Why the Rudd Government needs to recruit three refugees from the State of Despair is a mystery. Perhaps the years of politically-driven ethnic cleansing by former Prime Minister John Howard and his thuggish lieutenants have deprived Canberra of a second tier of bright and shining public servants and this has forced the headhunters to scour provincial pastures.

Are these three capable of stepping up from the second division to the national league?

Kruk replaces David Borthwick, one of the most capable officials in the land. He has taken early retirement largely as a result of the absurd ministerial arrangements which were devised by Peter Shergold, Howard’s head of the Prime Minister’s Department.

Borthwick found himself responsible to two ministers — Environment, Heritage and Arts Minister Peter Garrett and Climate Change and Water Minister Senator Penny Wong. Both have an unfailing belief in their own abilities and both believe they are the minister in charge of the department. The result? Clashing egos and bureaucratic nightmare!

Peter Boxall’s departure to ASIC as one of its new $384,130-a-year commissioners has dumbfounded Canberra insiders.

The former chief of staff to Peter Costello, Boxall is a rolled gold Liberal whose Canberra public service career is remembered for selling government buildings, outsourcing IT and pushing a crude economic rationalist agenda.

Seasoned hands are asking: “Why has he been rewarded with a highly-paid job in Sydney. What did he ever do for the Labor Party?”

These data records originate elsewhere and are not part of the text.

O -4.329 -0.178 31.971
O -11.209 3.262 31.971
O -10.944 0.932 33.056
O -5.749 2.272 33.088
O -12.629 5.712 33.088
O -7.504 7.811 33.056
Se -4.755 -1.036 33.327
Se -7.38 2.193 33.33
Se -11.635 2.404 33.327
Se -3.94 9.073 33.33
O -6.386 -1.123 33.57
O -1.187 0.229 33.599
O -8.067 3.669 33.599
O -2.946 5.757 33.57
O -4.222 -0.312 34.722
O -7.81 1.337 34.687
O -11.102 3.128 34.722
O -4.37 8.217 34.687
O -2.531 1.971 35.133
Se -3.756 3.135 35.122
O -9.411 5.411 35.133
Se -10.635 6.575 35.122
O -8.512 -1.429 35.154
Se -10.165 -1.052 35.154
O -5.072 5.451 35.154
Se -6.725 5.828 35.154
Bi -6.684 -0.419 35.983
Bi -2.176 -0.069 36.001
Bi -9.056 3.371 36.001
Bi -3.244 6.46 35.983
O -10.219 0.356 36.114
O -4.959 2.387 36.079
O -11.839 5.827 36.079
O -6.779 7.236 36.114
O -3.045 4.219 36.337
O -9.924 7.659 36.337
O -10.64 -2.244 36.389
O -7.201 4.636 36.389
O -7.494 2.098 37.604
O -4.054 8.978 37.604
O -4.77 -0.926 37.658
O -11.65 2.514 37.658
O -7.914 -0.502 37.882
O -2.854 0.903 37.914
O -9.734 4.343 37.914
O -4.475 6.377 37.882
Bi -11.449 0.272 38.012
Bi -5.635 3.361 37.993
Bi -12.515 6.801 37.993
Bi -8.009 7.152 38.012
Se -7.967 0.907 38.841
O -9.621 1.28 38.842
Se -4.527 7.787 38.841
O -6.181 8.16 38.842
Se -4.058 0.157 38.873
O -5.28 1.324 38.865
Se -10.937 3.597 38.873
O -12.16 4.764 38.865
O -10.325 -1.48 39.31
O -3.591 3.608 39.276
O -6.885 5.4 39.31
O -10.471 7.048 39.276
O -11.744 0.97 40.427
O -6.62 3.07 40.395
O -13.499 6.509 40.395
O -8.304 7.85 40.427
Se -0.431 1.102 40.666
Se -3.056 4.331 40.669
Se -7.311 4.542 40.666
Se -9.936 7.771 40.669
O -7.182 -1.074 40.938
O -2.062 1.015 40.909
O -8.942 4.455 40.909
O -3.742 5.806 40.938
O -3.486 3.475 42.026
O -10.365 6.914 42.026
O -10.218 -1.614 42.061
O -6.778 5.266 42.061
O -8.537 0.73 42.46
Se -9.753 1.918 42.534
O -5.097 7.61 42.46
Se -6.313 8.798 42.534
O -4.194 0.817 42.604
Se -5.848 1.091 42.553
O -11.074 4.257 42.604
Se -12.728 4.53 42.553
Bi -8.221 -1.282 43.336
Bi -2.298 1.836 43.346
Bi -9.178 5.276 43.346
Bi -4.781 5.598 43.336
O -10.934 1.185 43.486
O -7.494 8.065 43.486
O -6.016 2.479 43.559
O -12.896 5.919 43.559
O -2.099 -0.436 43.708
O -6.303 -0.148 43.713
O -8.979 3.003 43.708
O -2.863 6.731 43.713
O -2.946 4.191 44.854
O -9.826 7.631 44.854
O -10.762 -1.877 45.097
O -7.322 5.003 45.097
O -8.776 -0.126 45.158
O -5.336 6.754 45.158
O -3.505 1.712 45.253
O -10.384 5.152 45.253
Bi -4.846 -1.207 45.419
Bi -11.726 2.233 45.419
Bi -7.114 2.628 45.404
Bi -3.674 9.508 45.404
O -5.224 3.689 45.899
O -12.104 7.129 45.899
Se -3.62 3.163 46.128
Se -10.5 6.603 46.128
Se -9.892 -0.826 46.251
Se -6.452 6.053 46.251
O -11.012 0.406 46.484
O -5.856 1.085 46.512
O -12.736 4.525 46.512
O -7.572 7.286 46.484
O -6.343 -1.314 47.228
O -2.903 5.566 47.228
Se -6.596 0.248 47.822
O -8.171 0.665 47.817
Se -3.156 7.128 47.822
O -4.732 7.544 47.817
O -5.773 0.532 49.166
O -12.653 3.971 49.166

The strained slab of C2/c Bi2Se3O10(100) alone (24 Bi, 120 O and 36 Se atoms), relaxed in r2SCAN+rVV10:
180
Lattice="-3.4399 10.3196 0 -10.3196 -3.4399 0 0 0 38.4" pbc="T T F"
O -1.793 2.993 6.999
O -8.671 6.432 6.997
Se -1.15 2.985 8.455
Se -8.029 6.424 8.454
O -9.946 -1.02 8.628
O -6.505 5.859 8.628
O -11.636 1.045 9.236
O -8.196 7.924 9.236
O -2.079 2.045 9.547
O -8.957 5.483 9.545
O -7.054 -0.575 9.734
O -3.615 6.305 9.735
Se -8.179 0.659 9.975
Se -4.739 7.539 9.976
Se -4.174 0.082 10.149
Se -11.053 3.522 10.149
O -2.583 -0.488 10.422
O -9.463 2.95 10.423
Bi -0.737 0.658 10.826
Bi -7.617 4.097 10.826
Bi -2.975 4.479 10.845
Bi -9.855 7.919 10.845
O -4.245 1.533 11.026
O -7.251 1.756 11.025
O -11.125 4.972 11.026
O -3.811 8.637 11.025
O -9.203 -0.03 11.156
O -5.763 6.85 11.157
O -4.89 -0.902 11.424
O -11.77 2.538 11.425
O -1.489 3.355 12.462
O -5.673 3.727 12.516
O -8.368 6.794 12.462
O -12.554 7.166 12.517
O -1.785 0.756 12.73
O -8.664 4.195 12.73
O -7.151 -1.376 12.795
O -3.71 5.504 12.795
Bi -9.917 1.104 12.917
Bi -5.497 1.453 12.888
Bi -12.377 4.892 12.888
Bi -6.478 7.984 12.917
Se -8.368 -2.09 13.726
Se -1.951 2.166 13.692
O -3.606 2.446 13.667
Se -4.928 4.79 13.726
Se -8.831 5.605 13.691
O -10.485 5.885 13.666
O -9.58 -0.893 13.808
O -6.139 5.987 13.808
O -4.34 -0.201 14.212
O -7.927 1.448 14.178
O -11.22 3.239 14.212
O -4.487 8.328 14.178
O -10.955 0.909 15.297
O -5.76 2.25 15.329
O -12.639 5.69 15.329
O -7.515 7.789 15.297
Se -4.766 -1.058 15.568
Se -7.391 2.171 15.571
Se -11.646 2.382 15.568
Se -3.951 9.051 15.571
O -6.397 -1.146 15.811
O -1.198 0.206 15.839
O -8.078 3.646 15.839
O -2.957 5.734 15.811
O -7.821 1.314 16.927
O -4.381 8.194 16.927
O -4.233 -0.335 16.963
O -11.113 3.105 16.963
O -8.523 -1.451 17.395
Se -10.176 -1.075 17.395
O -2.542 1.949 17.374
Se -3.767 3.113 17.363
O -9.422 5.389 17.374
O -5.083 5.429 17.395
Se -6.736 5.805 17.395
Se -10.646 6.553 17.363
Bi -6.695 -0.442 18.224
Bi -2.187 -0.091 18.242
Bi -9.067 3.349 18.242
Bi -3.255 6.438 18.224
O -4.97 2.364 18.32
O -11.85 5.804 18.32
O -10.23 0.334 18.355
O -6.79 7.214 18.355
O -10.651 -2.267 18.63
O -3.056 4.197 18.578
O -7.212 4.613 18.63
O -9.935 7.637 18.578
O -7.505 2.076 19.845
O -4.065 8.956 19.845
O -4.781 -0.948 19.898
O -11.661 2.492 19.898
O -7.925 -0.525 20.123
O -4.486 6.355 20.123
O -2.865 0.88 20.155
Bi -5.646 3.338 20.234
O -9.745 4.32 20.155
Bi -12.526 6.778 20.234
Bi -11.46 0.25 20.253
Bi -8.02 7.129 20.253
Se -4.069 0.134 21.114
Se -7.978 0.885 21.081
O -9.632 1.258 21.082
O -5.291 1.302 21.106
Se -10.948 3.574 21.114
O -12.171 4.742 21.106
Se -4.538 7.765 21.081
O -6.192 8.137 21.082
O -3.603 3.586 21.517
O -10.482 7.025 21.517
O -10.336 -1.503 21.551
O -6.896 5.377 21.551
O -6.63 3.047 22.636
O -13.51 6.487 22.636
O -11.755 0.948 22.668
O -8.315 7.828 22.668
Se -0.442 1.08 22.907
Se -3.067 4.309 22.91
Se -7.322 4.52 22.907
Se -9.947 7.749 22.91
O -2.073 0.992 23.15
O -8.953 4.432 23.15
O -7.193 -1.096 23.178
O -3.753 5.784 23.178
O -10.229 -1.637 24.302
O -3.497 3.452 24.267
O -6.789 5.243 24.302
O -10.376 6.892 24.267
O -8.547 0.708 24.701
O -5.108 7.588 24.701
O -4.205 0.794 24.845
Se -5.859 1.068 24.794
Se -9.764 1.896 24.775
O -11.085 4.234 24.845
Se -12.739 4.508 24.794
Se -6.324 8.775 24.775
Bi -8.232 -1.304 25.576
Bi -2.309 1.814 25.587
Bi -9.189 5.254 25.587
Bi -4.792 5.575 25.576
O -10.945 1.163 25.727
O -7.505 8.043 25.727
O -6.027 2.457 25.8
O -12.907 5.897 25.8
O -2.11 -0.459 25.949
O -8.99 2.981 25.949
O -6.314 -0.171 25.954
O -2.874 6.709 25.954
O -2.957 4.169 27.095
O -9.837 7.608 27.095
O -10.773 -1.899 27.338
O -7.333 4.98 27.338
O -8.787 -0.148 27.399
O -5.347 6.731 27.399
O -3.516 1.689 27.494
O -10.395 5.129 27.494
Bi -7.125 2.606 27.645
Bi -3.685 9.485 27.645
Bi -4.857 -1.229 27.66
Bi -11.737 2.211 27.66
O -5.235 3.667 28.14
O -12.115 7.106 28.14
Se -3.631 3.14 28.369
Se -10.511 6.58 28.369
Se -9.903 -0.849 28.492
Se -6.463 6.031 28.492
O -11.023 0.383 28.725
O -7.583 7.263 28.725
O -5.867 1.063 28.753
O -12.747 4.503 28.753
O -6.354 -1.336 29.469
O -2.914 5.543 29.469
Se -6.607 0.225 30.063
O -8.183 0.642 30.058
Se -3.167 7.105 30.063
O -4.743 7.522 30.058
O -5.784 0.509 31.407
O -12.664 3.949 31.407

The interface (80 Be, 24 Bi, 120 O, 80 S and 36 Se atoms), relaxed in r2SCAN+rVV10:
340
Lattice="-3.4399 10.3196 0 -10.3196 -3.4399 0 0 0 57.6" pbc="T T F"
S -6.883 -1.716 6.878
S -10.322 1.724 6.878
S -3.443 1.724 6.878
S -6.883 5.164 6.878
S -3.443 8.604 6.878
Be -8.174 -1.722 8.302
Be -5.594 -1.722 8.303
Be -11.614 1.718 8.302
Be -9.034 1.718 8.303
Be -4.734 1.718 8.302
Be -2.154 1.718 8.303
Be -12.473 5.158 8.303
Be -8.174 5.158 8.302
Be -5.594 5.158 8.303
Be -4.734 8.598 8.302
S -8.6 -0.002 9.394
S -5.164 -0.002 9.396
S -1.72 -0.002 9.394
S -12.04 3.438 9.394
S -8.604 3.438 9.396
S -5.16 3.438 9.394
S -1.725 3.438 9.396
S -12.044 6.878 9.396
S -8.6 6.878 9.394
S -5.164 6.878 9.396
Be -10.322 -3.418 10.621
Be -10.322 -0.024 10.617
Be -6.882 0.022 10.621
Be -3.442 -0.024 10.617
Be -6.882 3.416 10.617
Be -10.322 3.462 10.621
Be -3.442 3.462 10.621
Be -10.322 6.855 10.617
Be -6.882 6.901 10.621
Be -3.442 6.855 10.617
S -10.319 -1.719 11.837
S -6.879 -1.723 11.814
S -10.319 1.717 11.814
S -6.88 1.721 11.837
S -3.44 1.717 11.814
S -10.319 5.161 11.837
S -6.879 5.157 11.814
S -3.44 5.16 11.837
S -6.88 8.6 11.837
S -3.44 8.597 11.814
Be -8.6 -1.72 13.034
Be -5.16 -1.72 13.034
Be -8.6 1.72 13.034
Be -5.16 1.72 13.034
Be -1.72 1.72 13.034
Be -12.04 5.16 13.034
Be -8.6 5.16 13.034
Be -5.16 5.16 13.034
Be -1.72 5.16 13.034
Be -5.16 8.6 13.034
S -8.6 0 14.25
S -5.16 0 14.25
S -1.72 0 14.25
S -12.04 3.44 14.25
S -8.6 3.44 14.25
S -5.16 3.44 14.25
S -1.72 3.44 14.25
S -12.04 6.88 14.25
S -8.6 6.88 14.25
S -5.16 6.88 14.25
Be -10.32 0 15.467
Be -6.88 0 15.467
Be -3.44 0 15.467
Be 0 0 15.467
Be -10.32 3.44 15.467
Be -6.88 3.44 15.467
Be -3.44 3.44 15.467
Be -10.32 6.88 15.467
Be -6.88 6.88 15.467
Be -3.44 6.88 15.467
S -10.32 -1.72 16.683
S -6.88 -1.72 16.683
S -10.32 1.72 16.683
S -6.88 1.72 16.683
S -3.44 1.72 16.683
S -10.32 5.16 16.683
S -6.88 5.16 16.683
S -3.44 5.16 16.683
S -6.88 8.6 16.683
S -3.44 8.6 16.683
Be -8.6 -1.72 17.899
Be -5.16 -1.72 17.899
Be -8.6 1.72 17.899
Be -5.16 1.72 17.899
Be -1.72 1.72 17.899
Be -12.04 5.16 17.899
Be -8.6 5.16 17.899
Be -5.16 5.16 17.899
Be -1.72 5.16 17.899
Be -5.16 8.6 17.899
S -8.6 0 19.115
S -5.16 0 19.115
S -1.72 0 19.115
S -12.04 3.44 19.115
S -8.6 3.44 19.115
S -5.16 3.44 19.115
S -1.72 3.44 19.115
S -12.04 6.88 19.115
S -8.6 6.88 19.115
S -5.16 6.88 19.115
Be -10.32 0 20.331
Be -6.88 0 20.331
Be -3.44 0 20.331
Be 0 0 20.331
Be -10.32 3.44 20.331
Be -6.88 3.44 20.331
Be -3.44 3.44 20.331
Be -10.32 6.88 20.331
Be -6.88 6.88 20.331
Be -3.44 6.88 20.331
S -10.306 1.725 21.533
S -3.453 1.711 21.521
S -6.875 5.161 21.532
S -3.426 5.17 21.541
S -3.434 8.587 21.547
S -10.299 -1.724 21.554
S -6.898 -1.711 21.553
S -6.889 1.725 21.557
S -10.322 5.158 21.553
S -6.893 8.588 21.557
Be -12.001 1.729 22.74
Be -1.739 1.681 22.697
Be -8.578 5.17 22.738
Be -5.164 5.181 22.737
Be -8.578 -1.673 22.82
Be -5.204 -1.683 22.769
Be -8.625 1.707 22.782
Be -5.15 1.718 22.751
Be -12.051 5.147 22.777
Be -5.144 8.518 22.755
S -1.748 -0.061 23.911
S -1.709 3.401 23.89
S -5.103 3.473 23.949
S -5.221 0.052 24.004
S -11.991 3.422 24.009
S -8.563 3.458 23.994
S -5.13 6.806 24.031
S -12.045 6.875 24.018
S -8.627 6.885 23.966
S -8.602 0.06 24.071
Be -3.486 -0.38 24.984
Be -6.883 7.283 25.019
Be -10.386 -3.224 25.076
Be -10.357 -0.449 25.051
Be -6.804 3.155 25.061
Be -3.361 3.756 25.061
Be -10.276 3.883 25.092
Be -10.321 6.554 25.152
Be -3.291 6.629 25.396
Be -6.827 0.309 25.508
O -3.482 7.952 26.259
S -10.6 -1.841 26.398
S -7.062 8.635 26.399
O -7.08 -0.93 26.467
S -10.235 5.19 26.544
S -6.565 2.046 26.598
S -2.959 4.922 26.553
O -9.14 0.436 27.748
Se -4.205 7.695 27.744
O -5.303 6.52 27.788
Se -7.912 -0.598 27.883
O -4.646 9.2 28.247
O -8.169 -2.092 28.555
O -2.997 7.356 28.872
O -6.818 0.062 29.003
O -7.687 4.389 29.191
Se -10.209 3.131 29.261
Se -7.59 6.077 29.313
Se -11.179 -0.659 29.352
O -11.382 1.903 29.387
Se -3.466 -0.25 29.456
O -1.21 1.132 29.477
O -7.896 8.705 29.68
Bi -3.196 5.236 29.873
Bi -6.918 2.517 30.153
Bi -3.566 9.721 30.235
O -10.867 4.31 30.265
Bi -6.553 -1.829 30.406
O -4.301 0.927 30.378
O -9.074 2.364 30.407
O -2.196 3.256 30.393
O -6.262 6.241 30.375
O -9.871 -0.626 30.46
O -8.881 6.426 30.477
O -2.311 -0.768 30.713
O -4.516 3.59 31.735
O -4.122 7.744 31.737
O -7.439 0.729 31.812
O -2.353 5.808 31.838
O -11.355 7.005 31.899
O -7.112 3.772 32.01
Bi -9.695 0.639 32.24
Bi -3.235 1.75 32.185
Bi -10.083 5.12 32.219
Bi -6.34 7.578 32.167
O -5.596 -1.089 32.316
O -0.218 0.464 32.251
O -12.191 4.748 32.918
Se -3.036 6.969 32.887
Se -5.701 4.019 32.966
O -5.456 5.688 32.999
Se -9.11 -2.86 33.146
O -8.789 -1.192 33.141
Se -6.383 0.153 33.146
O -5.277 1.418 33.076
O -3.102 -0.318 33.52
O -9.982 3.122 33.52
O -1.222 3.153 33.486
O -8.101 6.593 33.486
O -8.796 1.099 34.606
O -3.437 2.494 34.638
O -10.316 5.934 34.638
O -5.356 7.979 34.606
Se -2.247 -0.748 34.876
Se -9.127 2.692 34.876
Se -2.084 3.41 34.88
Se -8.964 6.85 34.88
O -5.86 -1.878 35.148
O -0.889 0.16 35.119
O -7.769 3.6 35.119
O -2.42 5.002 35.148
O -1.226 2.982 36.236
O -8.106 6.422 36.236
O -3.107 -0.489 36.271
O -9.987 2.951 36.271
O -9.325 -2.249 36.704
Se -8.228 -0.955 36.703
O -5.83 0.323 36.682
Se -5.549 1.989 36.671
O -12.71 3.763 36.682
O -5.886 4.631 36.704
Se -12.429 5.429 36.671
Se -4.788 5.924 36.703
Bi -1.073 0.902 37.532
Bi -7.953 4.342 37.532
Bi -4.89 -1.522 37.551
Bi -11.77 1.918 37.551
O -4.137 2.112 37.628
O -11.017 5.552 37.628
O -9.031 0.203 37.663
O -5.591 7.083 37.663
O -7.133 -1.624 37.938
O -6.768 2.429 37.887
O -3.693 5.256 37.938
O -3.328 9.309 37.887
O -2.3 -0.651 39.207
O -9.18 2.789 39.207
O -1.936 3.402 39.154
O -8.816 6.842 39.154
O -10.359 -1.866 39.432
O -6.919 5.014 39.432
O -4.931 -0.338 39.463
O -11.81 3.102 39.463
Bi -4.181 3.297 39.542
Bi -11.06 6.736 39.542
Bi -7.996 0.874 39.561
Bi -4.556 7.754 39.561
Se -11.163 -0.707 40.39
Se -3.52 -0.213 40.423
O -10.063 0.584 40.391
O -3.242 1.455 40.414
Se -10.4 3.227 40.423
O -10.122 4.894 40.414
Se -7.723 6.173 40.39
O -6.623 7.464 40.391
O -5.964 2.268 40.825
O -12.844 5.708 40.825
O -7.844 -1.202 40.859
O -4.404 5.678 40.859
O -3.218 3.654 41.945
O -10.098 7.094 41.945
O -8.179 1.61 41.976
O -4.739 8.49 41.976
Se -6.989 -1.633 42.215
Se -6.826 2.526 42.219
Se -3.549 5.247 42.215
Se -3.386 9.405 42.219
O -5.631 -0.724 42.458
O -0.282 0.678 42.487
O -7.162 4.117 42.487
O -2.192 6.156 42.458
O -7.849 -1.373 43.61
O -5.968 2.098 43.575
O -12.848 5.538 43.575
O -4.409 5.506 43.61
O -10.601 -0.507 44.009
O -7.161 6.373 44.009
Se -10.341 1.173 44.083
Se -2.648 1.609 44.102
Se -9.528 5.048 44.102
Se -6.901 8.053 44.083
O -3.807 0.397 44.153
O -10.687 3.837 44.153
Bi -9.646 -2.306 44.885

Only Kevin from Queensland knows the answer to that one.

Meanwhile, questions remain about whether Pierce has the skills to succeed Boxall at Resources, Energy and Tourism? One need only consider the stifling logjams in the NSW mining industry, former Premier Morris Iemma’s failed plan to privatise the State’s power industry and the damning report by rugby and soccer supremo John O’Neill into the chaotic state of NSW tourism to be more than a little anxious.